How Source Query Detection Works
Etlworks detects the transformation type based on the content of the Source Query:
-
SQL: If the query is valid SQL, it is executed against the document as a virtual table. This technique is powerful for filtering, reshaping, and querying structured content.
-
JavaScript: If the query is not valid SQL, Etlworks treats it as JavaScript. The raw document is available in the message variable, and the transformed content must be assigned to value.
This is functionally identical to a JavaScript preprocessor in the format, but far more convenient, as it eliminates the need to edit format definitions for each use case.
-
XSLT: If the source format is XML and the query contains valid XSLT, it is automatically applied as a stylesheet transformation.
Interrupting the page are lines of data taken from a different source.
DFT results

2H-molybdenum disulphide, P_Mo defect | r²SCAN+rVV10 with HSE06 band edges (remark: such peaks were too low in GaN; this method missed its lab check on levels) | emission peak if radiative (electron capture at charge 0) 1.01 eV
zirconium dioxide (Pca21), Zn_i defect | r²SCAN with HSE06 band edges (remark: a lower state may be missing; such peaks were too low in GaN) | emission peak if radiative (hole capture at charge 0) 2.74 eV
zinc-blende aluminum arsenide (F-43m), Fe_i defect | r²SCAN with HSE06 band edges (remark: a lower state may be missing; such peaks were too low in GaN) | emission peak if radiative (hole capture at charge 0) 1.11 eV
2H-tungsten diselenide, Au_W defect | r²SCAN+rVV10 with HSE06 band edges (remark: such peaks were too low in GaN) | emission peak if radiative (hole capture at charge -1) 0.82 eV
tetragonal magnesium fluoride, Zr_Mg defect | r²SCAN with HSE06 band edges (remark: an unsure finite-size correction; such peaks were too low in GaN) | emission peak if radiative (hole capture at charge +1) 3.49 eV
rutile titanium dioxide, Ag_i defect | r²SCAN with HSE06 band edges (remark: a lower state may be missing; a charge may not be stable; the guest may have taken a host atom's site; such peaks were too low in GaN) | emission peak if radiative (electron capture at charge +2) 1.21 eV
alpha-Si3N4 (P31c), Sb on Si's site, on the 6c site with 4 N neighbours at a mean 1.74 Å | r²SCAN with HSE06 band edges (remark: such peaks were too low in GaN; this method missed its lab check on levels) | emission peak if radiative (electron capture at charge 0) 1.39 eV
alpha-quartz silica (P3221), B_i defect | r²SCAN with HSE06 band edges (remark: a lower state may be missing; such peaks were too low in GaN) | emission peak if radiative (hole capture at charge -1) 3.26 eV
2H-MoSe2 (P63/mmc), B on Mo's site | r²SCAN+rVV10 with HSE06 band edges (remark: a lower state may be missing; such peaks were too low in GaN; this method missed its lab check on levels) | emission peak if radiative (electron capture at charge 0) 0.74 eV
ordered Hf0.5Zr0.5O2 (P21), Sb_Zr defect, ordered alloy | r²SCAN with HSE06 band edges (remark: such peaks were too low in GaN; this method missed its lab check on levels) | emission peak if radiative (hole capture at charge -1) 1.93 eV
arsenic selenide (C2/m), Sn_Se defect, at the 4i position with 3 As nearest neighbours at 2.64 Å on average | r²SCAN+rVV10 with HSE06 band edges (remark: such peaks were too low in GaN; this method missed its lab check on levels) | emission peak if radiative (hole capture at charge -2) 0.39 eV
zinc-blende boron phosphide (F-43m), Ti_B defect | r²SCAN with HSE06 band edges + a polaron self-interaction correction (remark: such peaks were too low in GaN; this method missed its lab check on levels) | emission peak if radiative (hole capture at charge 0) 1.06 eV
cubic aluminum antimonide, Mo_i defect | r²SCAN+rVV10 with HSE06 band edges (remark: a lower state may be missing; such peaks were too low in GaN) | emission peak if radiative (electron capture at charge +1) 1.05 eV
zinc-blende InP (F-43m), As on In's site | r²SCAN+rVV10 with HSE06 band edges (remark: such peaks were too low in GaN) | emission peak if radiative (hole capture at charge 0) 0.65 eV
Al3YN4 (Cm), Cr_Y defect, ordered alloy | r²SCAN with HSE06 band edges (remark: such peaks were too low in GaN; this method missed its lab check on levels) | emission peak if radiative (hole capture at charge 0) 1.85 eV
3C-SiC (F-43m), Au on C's site | r²SCAN with HSE06 band edges (remark: an unsure finite-size correction; such peaks were too low in GaN) | emission peak if radiative (hole capture at charge +2) 1.04 eV
tausonite (STO), Cr_i defect | r²SCAN with HSE06 band edges (remark: a lower state may be missing; a charge may not be stable; such peaks were too low in GaN) | emission peak if radiative (hole capture at charge +3) 1.11 eV
sphalerite zinc telluride, Si_i defect | r²SCAN+rVV10 with HSE06 band edges (remark: a lower state may be missing; such peaks were too low in GaN) | emission peak if radiative (hole capture at charge +1) 0.86 eV
rutile tin dioxide (P42/mnm), Rh_Sn defect | r²SCAN with HSE06 band edges (remark: such peaks were too low in GaN) | emission peak if radiative (electron capture at charge +1) 0.88 eV
2H-tungsten disulfide, Ru_i defect | r²SCAN+rVV10 with HSE06 band edges (remark: a lower state may be missing; such peaks were too low in GaN) | emission peak if radiative (hole capture at charge -1) 0.73 eV
ferroelectric lithium tantalate (R3c), Mg_i defect | r²SCAN with HSE06 band edges (remark: a lower state may be missing; the guest may have taken a host atom's site; such peaks were too low in GaN) | emission peak if radiative (hole capture at charge +1) 4.11 eV
baddeleyite-type hafnia, Ru_i defect | r²SCAN with HSE06 band edges (remark: a lower state may be missing; such peaks were too low in GaN) | emission peak if radiative (electron capture at charge +2) 0.98 eV
PZO (Pbam), Mg_Pb defect, 4-fold oxygen-coordinated 4g site, mean bond distance 2.50 Å | r²SCAN with HSE06 band edges (remark: may be too deep; such peaks were too low in GaN) | emission peak if radiative (hole capture at charge -2) 2.49 eV
HfSiO4 (I41/amd), interstitial C | r²SCAN with HSE06 band edges (remark: a lower state may be missing; such peaks were too low in GaN) | emission peak if radiative (hole capture at charge +1) 1.71 eV
rhombohedral BTO, Cr_i defect | r²SCAN with HSE06 band edges (remark: a lower state may be missing; such peaks were too low in GaN) | emission peak if radiative (electron capture at charge +3) 1.50 eV
A-type lanthana, Ag_i defect | r²SCAN with HSE06 band edges (remark: a lower state may be missing; such peaks were too low in GaN) | emission peak if radiative (hole capture at charge -1) 2.68 eV
rhombohedral yttrium oxyfluoride, Ta_Y defect | r²SCAN with HSE06 band edges (remark: such peaks were too low in GaN) | emission peak if radiative (hole capture at charge +1) 3.18 eV
bixbyite dysprosia, Cl_i defect | r²SCAN with HSE06 band edges (remark: a lower state may be missing; the guest may have taken a host atom's site; a charge may not be stable; such peaks were too low in GaN) | emission peak if radiative (electron capture at charge 0) 2.53 eV
YAG garnet, Ge_Y defect | r²SCAN with HSE06 band edges (remark: such peaks were too low in GaN; this method missed its lab check on levels) | emission peak if radiative (hole capture at charge -1) 1.87 eV
zinc-blende GeSi (F-43m), Er on Ge's site | r²SCAN with HSE06 band edges (remark: not converged with the cell's size; a charge may not be stable; such peaks were too low in GaN; this method missed its lab check on levels) | emission peak if radiative (electron capture at charge 0) 0.56 eV
2H-aluminum nitride, Co_i defect | r²SCAN with HSE06 band edges (remark: a lower state may be missing; such peaks were too low in GaN) | emission peak if radiative (hole capture at charge 0) 2.85 eV
rock-salt magnesium oxide, Ni_Mg defect | r²SCAN with HSE06 band edges (remark: such peaks were too low in GaN; this method missed its lab check on levels) | emission peak if radiative (electron capture at charge +1) 3.72 eV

This is equivalent to setting an XSLT in the format but is easier to manage and test directly in the flow.
Example: JavaScript Source Query
var obj = JSON.parse(message);
var result = obj.items.map(function(item) {
return {
id: item.id,
name: item.name,
metadata: JSON.stringify(item.details)
};
});
value = JSON.stringify(result);
What it does:
-
Parses the input JSON.
-
Extracts the items array.
-
Flattens and reshapes each item.
-
Converts nested details objects into strings.
-
Returns the final array as the transformed result.
Real-World Use Case: Web Service to Web Service Flow
Suppose you’re building a flow that pulls data from one REST API and pushes it to another. Both APIs use JSON, but their schemas differ.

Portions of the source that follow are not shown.